Birmingham Fellow Dr Nicholas K Jones has been awarded a Leadership Fellowship (value £226,000) by the by the Arts and Humanities Research Council (AHRC), for the project ‘Higher-Order Metaphysics’.

The Fellowship will last for two years, during which Dr Jones and colleagues will examine the metaphysics of higher-order quantification, and applications of higher-order resources to the foundational problems of mainstream analytic metaphysics, about the nature of properties, possible worlds, propositions, facts, and truth. 

Contemporary metaphysics has been deeply shaped by two doctrines inherited from W. V. O. Quine, a key figure in the late Twentieth Century’s resurgence of metaphysics.

The first Quinean doctrine is about existence. It says that questions about what exists should be formulated using quantifiers, i.e. words like ‘something’ and ‘there is’. The second Quinean doctrine concerns the acceptable forms of quantification. Ordinary English quantifiers are what logicians call first-order quantifiers. If you're told that Tibbles purrs, first-order quantifiers allow you to infer that something purrs. They don't allow you to infer that Tibbles somethings – that's just not meaningful English.

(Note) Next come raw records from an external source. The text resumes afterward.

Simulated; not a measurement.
{"formula": "MgZnSn2", "space_group": "P4/mmm", "property": "relaxed structure and formation energy", "method": {"name": "r²SCAN", "program": "dft", "known_error": "On alloys and other crystals with few anions or none in our tests, it missed measured formation enthalpies by 0.05 eV per atom and volumes by 1.5% on average. Its competing phases and elements may have used any of our builds. Put on one zero, their energies agreed within 0.13 meV per atom in nine of ten, but about one magnetic run in fifty ended in another state."}, "notes": ["A learned potential took the relaxation's first steps, and DFT finished it. No distortion of lower symmetry was looked for, except any that an order of spins or orbitals brings, so the crystal may be unstable against one.", "The values with spin–orbit coupling rest on a further run, with no atom moved. All the others leave it out.", "The hull is built from a list of measured and predicted phases of these elements, in the same method. Most of those were relaxed by a learned potential and then loosely by DFT, which in a few left the potential's cell as it was.", "The states at the Fermi level are averaged over about 0.1 eV.", "The formation energy is relative to hcp Mg, hcp Zn and grey Sn.", "Our list of phases has no other structure of this formula, so none was compared.", "r²SCAN puts grey tin, the reference for Sn, about 0.1 eV per atom too far below white tin, the metal (against the real difference in Mehl et al., arXiv:2010.07168). So a metal's formation energy can be about 0.1 eV too high for each Sn atom, as our fit to measured intermetallics also finds, with a wide scatter. That changes its energy above the hull only where elemental Sn is a competing phase."], "values": {"formation_energy_eV_per_atom": 0.088, "energy_above_hull_meV_per_atom": 199, "cohesive_energy_eV_per_atom": 2.34, "band_gap_eV": 0.0, "states_at_fermi_level_per_eV_per_atom": 0.38, "unenhanced_sommerfeld_coefficient_mJ_per_K2_per_mol_of_atoms": 0.9, "density_g_per_cm3": 6.12, "volume_Å3_per_atom": 22.18, "magnetic_order": "none", "formation_energy_with_spin_orbit_eV_per_atom": 0.091, "band_gap_with_spin_orbit_eV": 0.0, "states_at_fermi_level_with_spin_orbit_per_eV_per_atom": 0.38, "dimensions_of_bonding": 3, "is_polar": false, "nearest_neighbours_Å": {"Mg–Sn": 3.11, "Zn–Sn": 3.11}, "neighbours": {"Mg": "8 Sn at 3.11 Å and 4 Zn at 3.25 Å [cuboctahedron]", "Zn": "8 Sn at 3.11 Å and 4 Mg at 3.25 Å", "Sn": "4 Mg at 3.11 Å, 4 Zn at 3.11 Å and 4 Sn at 3.25 Å [cuboctahedron]"}, "lowest_mixture_of_other_formulas": [{"formula": "Sn", "share_of_atoms": 0.438}, {"formula": "MgZn2", "space_group": "P6_3/mmc", "share_of_atoms": 0.375, "formation_energy_eV_per_atom": -0.165, "structure_is_from": "the Materials Project"}, {"formula": "Mg2Sn", "space_group": "Fm-3m", "share_of_atoms": 0.188, "formation_energy_eV_per_atom": -0.26, "structure_is_from": "the Materials Project"}], "energy_above_that_mixture_meV_per_atom": 199}, "structure": {"cell": {"a": 4.597, "c": 4.198}, "sites": [["Mg", "1a", 0, 0, 0], ["Zn", "1c", 0.5, 0.5, 0], ["Sn", "2e", 0, 0.5, 0.5]], "relaxed_in": "r²SCAN", "before_relaxation": {"source": "a calculated one from the Alexandria database", "space_group": "P4/mmm", "cell": {"a": 4.597, "c": 4.332}, "sites": [["Mg", "1a", 0, 0, 0], ["Zn", "1c", 0.5, 0.5, 0], ["Sn", "2e", 0, 0.5, 0.5]]}}, "notes_on_the_results": {"notes": ["No moments survive from a start with parallel spins."]}, "run_times": {"relaxation_and_ground_state": ["The learned potential PET-MAD, first guess at the structure, which DFT may not use (4 atoms): 14 s on 4 vCPUs (AMD EPYC).", "r²SCAN single point, 3 runs (4 atoms): from 6 s (360 k-points, light settings) to 9 s (360 k-points, spin-polarised, light settings) on 4 vCPUs (Intel Xeon), summing to 22 s.", "r²SCAN relaxation (4 atoms, 384 k-points, 8 steps): 21 s on 4 vCPUs (Intel Xeon).", "r²SCAN relaxation (4 atoms, 2,200 k-points, 6 steps): 16 s on 16 vCPUs (Intel Xeon).", "r²SCAN single point with band energies (4 atoms, 490 k-points, bands at 229 k-points): 14 s on 4 vCPUs (Intel Xeon).", "r²SCAN single point with density of states (4 atoms, 1,458 k-points): 16 s on 4 vCPUs (Intel Xeon).", "r²SCAN+SOC single point with density of states (4 atoms, 1,458 k-points): 27 s on 16 vCPUs (Intel Xeon).", "Together these used 17 vCPU-minutes."]}}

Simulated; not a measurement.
{"formula": "Y2In5Ga", "space_group": "Pbam", "property": "relaxed structure and formation energy", "method": {"name": "r²SCAN", "program": "dft", "known_error": "On alloys and other crystals with few anions or none in our tests, it missed measured formation enthalpies by 0.05 eV per atom and volumes by 1.5% on average. Its competing phases and elements may have used any of our builds. Put on one zero, their energies agreed within 0.13 meV per atom in nine of ten, but about one magnetic run in fifty ended in another state."}, "notes": ["A learned potential took the relaxation's first steps, and DFT finished it. No distortion of lower symmetry was looked for, except any that an order of spins or orbitals brings, so the crystal may be unstable against one.", "The hull is built from a list of measured and predicted phases of these elements, in the same method. Most of those were relaxed by a learned potential and then loosely by DFT, which in a few left the potential's cell as it was.", "In our tests the cohesive energies of 22 transition metals missed by 0.4 eV per atom on average, and a compound carries its elements' errors in proportion.", "The states at the Fermi level are averaged over about 0.1 eV.", "A label such as In1 counts that element's sites, in the structure's order.", "The formation energy is relative to hcp Y (ferromagnetic in r²SCAN, unlike the real metal; the moments lower that metal by about 40 meV per Y atom), tetragonal In and α-Ga.", "Our list of phases has no other structure of this formula, so none was compared."], "structure": {"cell": {"a": 6.485, "b": 12.973, "c": 4.517}, "sites": [["Y", "4g", 0.234, 0.38, 0], ["In", "2b", 0, 0, 0.5], ["In", "4g", 0.2405, 0.1258, 0], ["In", "4h", 0.0135, 0.7478, 0.5], ["Ga", "2d", 0, 0.5, 0.5]], "relaxed_in": "r²SCAN", "before_relaxation": {"source": "a calculated one from the Alexandria database", "space_group": "Pbam", "cell": {"a": 6.522, "b": 13.057, "c": 4.561}, "sites": [["Y", "4g", 0.2358, 0.3798, 0], ["In", "2b", 0, 0, 0.5], ["In", "4g", 0.2418, 0.1259, 0], ["In", "4h", 0.012, 0.7479, 0.5], ["Ga", "2d", 0, 0.5, 0.5]]}}, "values": {"formation_energy_eV_per_atom": -0.516, "energy_above_hull_meV_per_atom": 25, "cohesive_energy_eV_per_atom": 3.4, "band_gap_eV": 0.0, "states_at_fermi_level_per_eV_per_atom": 0.45, "unenhanced_sommerfeld_coefficient_mJ_per_K2_per_mol_of_atoms": 1.07, "density_g_per_cm3": 7.18, "volume_Å3_per_atom": 23.75, "magnetic_order": "none", "dimensions_of_bonding": 3, "is_polar": false, "nearest_neighbours_Å": {"Y–Ga": 3.14, "In–In": 3.19}, "neighbours": {"Y": "2 Ga at 3.14 Å and 10 In at 3.19 to 3.30 Å [cuboctahedron]", "In1": "6 In (4 at 3.19 and 2 at 3.27 Å), 4 Y at 3.24 Å and 2 Ga at 3.24 Å [cuboctahedron]", "In2": "6 In (4 at 3.19 and 2 at 3.24 Å), 4 Y at 3.19 to 3.30 Å and 2 Ga at 3.26 Å [cuboctahedron]", "In3": "7 In (2 at 3.19, 4 at 3.24 and 1 at 3.27 Å), 1 Ga at 3.22 Å and 4 Y (2 at 3.23 and 2 at 3.27 Å) [cuboctahedron]", "Ga": "4 Y at 3.14 Å and 8 In (2 at 3.22, 2 at 3.24 and 4 at 3.26 Å) [cuboctahedron]"}, "lowest_mixture_of_other_formulas": [{"formula": "YIn3", "space_group": "Pm-3m", "share_of_atoms": 0.75, "formation_energy_eV_per_atom": -0.528, "structure_is_from": "the Materials Project"}, {"formula": "YGa2", "space_group": "P6/mmm", "share_of_atoms": 0.188, "formation_energy_eV_per_atom": -0.773, "structure_is_from": "the Materials Project"}, {"formula": "In", "share_of_atoms": 0.062}], "energy_above_that_mixture_meV_per_atom": 25}, "notes_on_the_results": {"notes": ["The relaxed crystal is itself among the listed phases, one from Alexandria.", "No lower state came from starting with parallel or opposed spins."]}, "run_times": {"relaxation_and_ground_state": ["The learned potential PET-MAD, first guess at the structure, which DFT may not use (16 atoms): 8 s on 4 vCPUs (Intel Xeon).", "r²SCAN single point, 3 runs (16 atoms): from 18 s (80 k-points, light settings) to 25 s (24 k-points, spin-polarised) on 4 vCPUs (AMD EPYC), summing to 65 s.", "r²SCAN single point, 8 runs: from 8 s (16 atoms, 80 k-points, spin-polarised, light settings) to 23 s (32 atoms, 48 k-points, spin-polarised, light settings) on 16 vCPUs (AMD EPYC), summing to 1.9 min.", "r²SCAN relaxation (16 atoms, 96 k-points, 4 steps): 15 s on 16 vCPUs (AMD EPYC).", "r²SCAN single point with band energies (16 atoms, 150 k-points, bands at 130 k-points): 22 s on 16 vCPUs (AMD EPYC).", "Together these used 45 vCPU-minutes."]}}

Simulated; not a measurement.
{"formula": "Sr3Fe2RuO9", "space_group": "P4/mmm", "property": "magnetic ground state among collinear orders", "method": {"name": "r²SCAN+U (U = 2.5 eV on Fe)", "program": "dft", "known_error": "On oxides and halides with a U in our tests, it told rightly whether a magnet has a net moment or is an antiferromagnet in 158 of 184, missed measured ordered moments by 0.3 μB on average, and gave an order to 10 of 11 that really have none. Its competing phases and elements may have used any of our builds. Put on one zero, their energies agreed within 0.13 meV per atom in nine of ten, but about one magnetic run in fifty ended in another state."}, "notes": ["The moments are spins alone, and a site's is that within a sphere whose radius is about 0.4 of its atom's shortest bond. That holds only a third to three quarters of a 4d or 5d ion's spin.", "A label such as O2 counts that element's sites, in the structure's order."], "caution": "Some of these results are doubtful; see the notes after them.", "structure": {"cell": {"a": 3.858, "c": 12.054}, "sites": [["Sr", "1a", 0, 0, 0], ["Sr", "2g", 0, 0, 0.3191], ["Fe", "2h", 0.5, 0.5, 0.1598], ["Ru", "1d", 0.5, 0.5, 0.5], ["O", "1c", 0.5, 0.5, 0], ["O", "2e", 0, 0.5, 0.5], ["O", "2h", 0.5, 0.5, 0.3403], ["O", "4i", 0, 0.5, 0.1692]], "relaxed_in": "r²SCAN+U (U = 2.5 eV on Fe)", "starting_structure": "a calculated one from the Materials Project"}, "values": {"magnetic_order": "antiferromagnetic", "kind_of_order_is_decided_in_this_method": true, "net_moment_μB_per_formula_unit": 0.0, "site_moments_μB": {"Fe": [3.63, -3.63], "Ru": [1.43, -1.43], "O2": [0.2, -0.2, 0.0], "O3": [0.22, -0.22], "O4": [0.05, -0.05, 0.0]}, "list_of_orders": [{"order": "spins opposed in half of the Fe–Fe pairs at 3.84 Å, 1/4 at 3.89 Å, 1/4 of the Ru–Ru pairs at 3.89 Å and half of the Fe–Ru pairs at 3.98 Å", "energy_meV_per_magnetic_atom": -6.5}, {"order": "spins opposed in all of the Fe–Fe pairs at 3.84 Å, none at 3.89 Å, none of the Ru–Ru pairs at 3.89 Å and none of the Fe–Ru pairs at 3.98 Å", "energy_meV_per_magnetic_atom": -5.3}, {"order": "spins opposed in all of the Fe–Fe pairs at 3.84 Å, none at 3.89 Å, none of the Ru–Ru pairs at 3.89 Å and all of the Fe–Ru pairs at 3.98 Å", "energy_meV_per_magnetic_atom": -2.6}, {"order": "Fe opposed to Ru (spins opposed in none of the Fe–Fe pairs at 3.84 Å, none at 3.89 Å, none of the Ru–Ru pairs at 3.89 Å and all of the Fe–Ru pairs at 3.98 Å)", "energy_meV_per_magnetic_atom": -0.3}, {"order": "parallel spins", "energy_meV_per_magnetic_atom": 0}, {"order": "the ground state's order (spins opposed in all of the Fe–Fe pairs at 3.84 Å, half at 3.89 Å, half of the Ru–Ru pairs at 3.89 Å and none of the Fe–Ru pairs at 3.98 Å)", "energy_meV_per_magnetic_atom": 10.1}, {"order": "spins opposed in all of the Fe–Fe pairs at 3.84 Å, all at 3.89 Å, all of the Ru–Ru pairs at 3.89 Å and all of the Fe–Ru pairs at 3.98 Å", "energy_meV_per_magnetic_atom": 89}]}, "ground_state": {"method": "r²SCAN+U", "program": "dft", "energy_above_hull_meV_per_atom": 37}, "notes_on_the_results": {"notes": ["By their coarse meshes of k-points, the list's energies can be several meV off.", "Another structure of this formula, one from Alexandria in space group P-3m1, lies 17 meV per atom below the crystal.", "Spins are opposed in 3/5 of the Fe–Fe pairs at 3.86 Å and in half of the Ru–Ru pairs at 3.86 Å. The spins form (101) layers 1.2 Å apart, three up and three down. The pairs that O bridges at over 140° are Fe–O–Fe at 3.86 Å (173 to 180°), 3/5 opposed; Ru–O–Ru at 3.86 Å (180°), half opposed; and Fe–O–Ru at 4.10 Å (180°), all parallel.", "This is the lowest state found from 15 collinear starts. The list's distances and energies, per Fe or Ru atom, are from rougher runs with fewer k-points, on the structure relaxed from parallel spins. With the two compared states relaxed and with the full k-points, this state lies 24 meV per Fe or Ru atom below parallel spins. The order that is lowest in the list ends 1.6 meV per Fe or Ru atom above this one. The list leaves out further states, from −2.4 up.", "In its magnetic order, a distortion strains the crystal by up to 0.2% and shifts atoms by up to 0.02 Å, which is averaged out in the structure that is given.", "The electrons with a U may settle in several states, and this is the lowest that a search found in this cell.", "The crystal comes out as a metal with its U, which suits insulators: a U favours moments, and an order of charges or orbitals that would open a gap can be missed.", "The ground state leaves out spin–orbit coupling, which is strong on Ru, and can change or remove the moments, and with them the order and any gap."]}}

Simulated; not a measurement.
{"formula": "Cd2OS", "space_group": "Cmc2_1", "property": "relaxed structure and formation energy", "method": {"name": "r²SCAN", "program": "dft", "known_error": "On compounds other than oxides and halides in our tests, it missed measured formation enthalpies by 0.06 eV per atom and volumes by 1.6% on average. Its competing phases and elements may have used any of our builds. Put on one zero, their energies agreed within 0.13 meV per atom in nine of ten, but about one magnetic run in fifty ended in another state."}, "notes": ["A learned potential took the relaxation's first steps, and DFT finished it. No distortion of lower symmetry was looked for, except any that an order of spins or orbitals brings, so the crystal may be unstable against one.", "The hull is built from a list of measured and predicted phases of these elements, in the same method. Most of those were relaxed by a learned potential and then loosely by DFT, which in a few left the potential's cell as it was.", "A label such as Cd1 counts that element's sites, in the structure's order.", "The formation energy is relative to hcp Cd, O₂ molecules and orthorhombic S₈.", "The gap of an oxide of Zn, Cd, In or tetravalent Sn in r²SCAN is often half the real one."], "caution": "Some of these results are doubtful; see the notes after them.", "structure": {"cell": {"a": 3.66, "b": 13.643, "c": 6.087}, "sites": [["Cd", "4a", 0, 0.0644, 0], ["Cd", "4a", 0, 0.3306, 0.0594], ["O", "4a", 0, 0.0795, 0.6419], ["S", "4a", 0, 0.3188, 0.6351]], "relaxed_in": "r²SCAN", "before_relaxation": {"source": "a calculated one from the Open Quantum Materials Database", "space_group": "Cmc2_1", "cell": {"a": 3.681, "b": 13.731, "c": 6.1}, "sites": [["Cd", "4a", 0, 0.064, 0], ["Cd", "4a", 0, 0.3284, 0.0561], ["O", "4a", 0, 0.0805, 0.6389], ["S", "4a", 0, 0.3192, 0.6331]]}}, "values": {"formation_energy_eV_per_atom": -0.939, "energy_above_hull_meV_per_atom": 94, "cohesive_energy_eV_per_atom": 2.92, "band_gap_eV": 0.48, "gap_is_direct": false, "least_direct_gap_eV": 0.59, "density_g_per_cm3": 5.96, "volume_Å3_per_atom": 19.0, "magnetic_order": "none", "dimensions_of_bonding": 3, "is_polar": true, "nearest_neighbours_Å": {"Cd–O": 2.14, "Cd–S": 2.56}, "neighbours": {"Cd1": "2 O at 2.14 and 2.19 Å (119° apart) and 2 S at 2.56 Å [CdO₂S₂ tetrahedron, angles 91 to 119°]", "Cd2": "2 O at 2.26 Å (108° apart) and 3 S (1 at 2.59 and 2 at 2.78 Å) [CdO₂S₃ square pyramid]", "O": "4 Cd (1 at 2.14, 1 at 2.19 and 2 at 2.26 Å)", "S": "5 Cd (2 at 2.56, 1 at 2.59 and 2 at 2.78 Å)"}, "shortest_distances_of_other_pairs_Å": {"Cd–Cd": 3.51}, "lowest_mixture_of_other_formulas": [{"formula": "CdO", "space_group": "Fm-3m", "share_of_atoms": 0.5, "formation_energy_eV_per_atom": -1.257, "structure_is_from": "the Materials Project"}, {"formula": "CdS", "space_group": "P6_3mc", "share_of_atoms": 0.5, "formation_energy_eV_per_atom": -0.81, "structure_is_from": "the Materials Project"}], "energy_above_that_mixture_meV_per_atom": 94}, "notes_on_the_results": {"notes": ["With a gap as narrow as this crystal's, r²SCAN can put the wrong valley lowest, as it does in Ge.", "Through its 2 O and 2 S, Cd1 shares an edge with 1 Cd, and corners with 12 Cd (Cd–O/S–Cd 91 to 151°). Through its 2 O and 3 S, Cd2 shares edges with 3 Cd, and corners with 12 Cd (Cd–O/S–Cd 102 to 151°).", "Another structure of this formula, one from Alexandria in space group I-42d, lies 22 meV per atom below the crystal. That structure has a formation energy of −0.961 eV per atom and 20.2 Å³ per atom, and is listed with 8 atoms in its primitive cell. On its own mesh of k-points, that structure's gap is 0.7 eV in r²SCAN (a full calculation, which looks between those k-points, may find it up to 1 eV narrower, or closed).", "No moments survive from a start with parallel spins.", "The band gap is indirect, from a point near k = (0, 0.78, 0) to Γ. The least direct gap lies at Γ. Here k is in the reciprocal axes of the conventional cell."]}, "run_times": {"relaxation_and_ground_state": ["The learned potential PET-MAD, first guess at the structure, which DFT may not use (8 atoms): 12 s on 4 vCPUs (AMD EPYC).", "r²SCAN single point, 3 runs (8 atoms): from 13 s (60 k-points, spin-polarised) to 21 s (240 k-points) on 4 vCPUs (AMD EPYC), summing to 52 s.", "r²SCAN relaxation (8 atoms, 144 k-points, 4 steps): 17 s on 4 vCPUs (AMD EPYC).", "r²SCAN single point with band energies, 2 runs (8 atoms, 160 k-points): 13 s (bands at 11 k-points) and 42 s (bands at 152 k-points) on 4 vCPUs (AMD EPYC).", "Together these used 9.1 vCPU-minutes."]}}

Yet logical systems have been developed that permit inferences like that. The quantifiers in these systems are called higher-order quantifiers. The second Quinean doctrine says that these higher-order quantifiers are meaningless. These two doctrines together constitute a background framework in which much contemporary metaphysics is conducted. The framework transforms metaphysical questions about what exists into questions formulated with first-order quantifiers.

An emerging consensus in philosophy of language and logic rejects the second Quinean doctrine. However, the motivations behind this consequences are highly technical and abstract field, and so have yet to be fully appreciated within mainstream metaphysics. The goal of Dr Jones’ Fellowship is to correct that. 

The Fellowship will host a series of workshops and conferences in Birmingham on topics at the intersection of metaphysics with higher-order logic, as well as an Early Career Conference in Theoretical Philosophy. The first workshop will take place in Birmingham on 13-14 December 2017, featuring presentations from leading academics from the universities of Sheffield, York and Birmingham on the topic of ‘Properties and Predication’.